Bantam Press | 2019 (30 May) | 368p | Review copy | Buy the book
Kate Henderson has a lot on her plate. She’s got a full family life with two teenage children and a mother stricken by dementia, who also happens to be an extremely unpleasant woman. And then there’s the busy job, which involves a great deal of travel, often at short notice. For Kate is a senior officer in Britain’s Secret Service, M16, with responsibility for the Russia desk. A tip off has sent her and her small team to Turkey where it is believed that some of the most important members of Russia’s own secret service are gathering on a yacht. Kate has recruited someone to plant a bug on that yacht and what they overhear throws the UK and Russia back into the freeze of a cold war. They hear that the British Prime Minister is about to resign through ill health and that one of the candidates in his Cabinet is a Russian agent. As if this isn’t bad enough, this also tells Kate that there is a mole in M16. But who is it?
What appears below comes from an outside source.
Compound, Space group, Theory, Estimated least direct gap [eV]
BrF2IPb2, "P4mm, #99", ML-HSE06, 3.3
# ML estimates for materials that may not exist

- Ba2LaAlS5 (Cmc21): ML-DFT-HSE06 estimated energy band gap 2.85 eV
- cubic Ta6GeSn (Pm-3): ML-DFT-PBEsol bulk modulus B0 202 GPa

I love spy thrillers and I really liked the sound of this one. Tom Bradby is a journalist and author who now presents the ITV News at Ten. He definitely knows his stuff but, just as important as that, he really knows how to tell a good story. Secret Service is a brilliantly clever and thrilling read from start to finish. For some reason, perhaps because I’ve visited and like the country very much indeed, I particularly enjoy spy thrillers with a Russian element. They might be traditional but Tom Bradby shows here that this long-held friction still continues – and suspicions that Russia’s secret service has meddled in elections are extremely topical. And then there’s the matter of a British Prime Minister resigning, resulting in a leadership battle… that sounds rather familiar. Secret Service is undoubtedly a topical and timely thriller.
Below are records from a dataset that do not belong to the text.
{"formula": "tetragonal ZrPt3Si", "sg": "P4mm, No. 99", "xc": "ML-DFT-r2SCAN", "interband ε2 (0.75 eV)": 29.9}
{"formula": "tetragonal La3Zr2Mn3Al3Zn4", "sg": "P4/mmm, No. 123", "xc": "ML-DFT-r2SCAN", "interband ε2 (0.75 eV)": 44.5}
{"formula": "tetragonal Th6Sc10Al3InPt6", "sg": "P4/mmm, No. 123", "xc": "ML-DFT-r2SCAN", "interband ε2 (0.75 eV)": 46.4}
{"formula": "orthorhombic Ni2AuZn", "sg": "Pbcm, No. 57", "xc": "ML-DFT-r2SCAN", "interband ε2 (0.75 eV)": 48.5}
{"formula": "tetragonal Ti5NbSn2", "sg": "I4/mmm, No. 139", "xc": "ML-DFT-r2SCAN", "interband ε2 (0.75 eV)": 47.8}
{"formula": "rhombohedral YMgAu4Cd2", "sg": "R-3m, No. 166", "xc": "ML-DFT-r2SCAN", "interband ε2 (0.75 eV)": 59}
{"formula": "orthorhombic Fe2Pd8Se", "sg": "Immm, No. 71", "xc": "ML-DFT-r2SCAN", "interband ε2 (0.75 eV)": 50.5}
{"formula": "Y3Mg2Pd4", "sg": "C2/m", "xc": "ML-DFT-r2SCAN", "interband ε2 (0.75 eV)": 50.2}
{"formula": "trigonal Sn2Ir12P7", "sg": "P-3, No. 147", "xc": "ML-DFT-r2SCAN", "interband ε2 (0.75 eV)": 27.5}
{"formula": "tetragonal Ti12Cu8Ni5Au5", "sg": "P4/mmm, No. 123", "xc": "ML-DFT-r2SCAN", "interband ε2 (0.75 eV)": 42.6}
{"formula": "rhombohedral ZnAg3", "sg": "R-3m, No. 166", "xc": "ML-DFT-r2SCAN", "interband ε2 (0.75 eV)": 29.7}
{"formula": "hexagonal Sc2SrZn6", "sg": "P6/mmm, No. 191", "xc": "ML-DFT-r2SCAN", "interband ε2 (0.75 eV)": 39.4}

Kate Henderson is very much at the centre of the novel. She’s not presented as some cold, calculating spy master. Kate is a fully rounded human being, a woman who has to juggle family and work, with all of the guilt and demands that this entails. We spend time with Kate’s family as she has to deal with troublesome kids, a really nasty mother, and a husband who is accommodating and caring but has a pressing job of his own. Kate’s job involves a lot of soul searching as well as sacrifice. She has to decide how far she is prepared to go to protect her country, to do her job. How much will she risk? Who is she prepared to endanger? And how will she live with the consequences? The novel is full of personal stories and Kate is responsible for the lives of many of these people. It’s an engrossing and involving novel.
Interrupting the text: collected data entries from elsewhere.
Crystal & Space group & Functional & Efficiency of an ideal solar cell 0.5 μm thick by direct absorption [%] \\
\hline
CeCoPa2O8 & P2/m & ML-r²SCAN+U shifted to the HSE06 gap & 9.6 \\
KSbTe2 & C2/c & ML-r²SCAN shifted to the HSE06 gap & 26.6 \\
Tl3Zr3Ge2B2Se6S8 & P2_1 & ML-r²SCAN shifted to the HSE06 gap & 17.2 \\
CrAgK2F6 & R-3 & ML-r²SCAN+U shifted to the HSE06 gap & 0.0 \\
CuSbP2Se6 & R-3 & ML-r²SCAN shifted to the HSE06 gap + spin-orbit coupling & 25.2 \\
IrB6F16 & P-1 & ML-r²SCAN+rVV10 shifted to the HSE06 gap & 1.2 \\
VAlRb2F8 & I-4m2 & ML-r²SCAN shifted to the HSE06 gap & 0.0 \\
Pr3AsS5Br2 & Cc & ML-r²SCAN shifted to the HSE06 gap & 2.2 \\
C12H9Cl2AgN3S & Cc & ML-r²SCAN+rVV10 shifted to the HSE06 gap & 10.6 \\
AgSbS2 & R-3m & ML-r²SCAN+rVV10 shifted to the HSE06 gap & 10.2 \\
TiRbCl6 & R-3m & ML-r²SCAN shifted to the HSE06 gap & 16.1 \\
BiAg3Rb3Br3Cl6 & R3 & ML-r²SCAN shifted to the HSE06 gap + spin-orbit coupling & 4.5 \\
Sr4SbPO & I4mm & ML-r²SCAN+rVV10 shifted to the HSE06 gap & 23.9 \\
Na2Ge2TiS6 & C2/m & ML-r²SCAN shifted to the HSE06 gap & 22.7 \\
RbK4CuSb2 & R-3m & ML-r²SCAN+rVV10 shifted to the HSE06 gap & 16.2 \\
SnTa4Se5O27 & P23 & ML-r²SCAN+rVV10 shifted to the HSE06 gap & 0.0 \\
Cr2O2IF & Pmm2 & ML-r²SCAN+rVV10 shifted to the HSE06 gap & 13.4 \\
CoCuO3 & P-1 & ML-r²SCAN shifted to the HSE06 gap & 24.1 \\
C3H14F5N & P-1 & ML-r²SCAN+rVV10 shifted to the HSE06 gap & 0.0 \\
Rb2Mg2TlInCl12 & P312 & ML-r²SCAN+rVV10 shifted to the HSE06 gap & 0.4 \\
TlNa2KCl4 & P1 & ML-r²SCAN+rVV10 shifted to the HSE06 gap & 0.0 \\
Zn2I3Br & Pmm2 & ML-r²SCAN+rVV10 shifted to the HSE06 gap & 1.2 \\
CoCaNaH6 & F-43m & ML-r²SCAN shifted to the HSE06 gap & 0.0 \\
V2AcCsO7 & P4/mmm & ML-r²SCAN shifted to the HSE06 gap & 0.0 \\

In a spy thriller you want puzzles, action and (as you’d expect) thrills. Secret Service provides all of these. On top of this there’s politics and the ambition of senior politicians, not to mention the ambition of Kate’s immediate superiors at M16. There is intense rivalry across the board and Kate is caught somewhere in the middle. Secret Service is intricately plotted, tense and full of menace, and at its centre is a very appealing, likeable character who has to make the most difficult of decisions, each of which has consequences. If I had a recipe of what I would put into a spy thriller, Secret Service has the lot.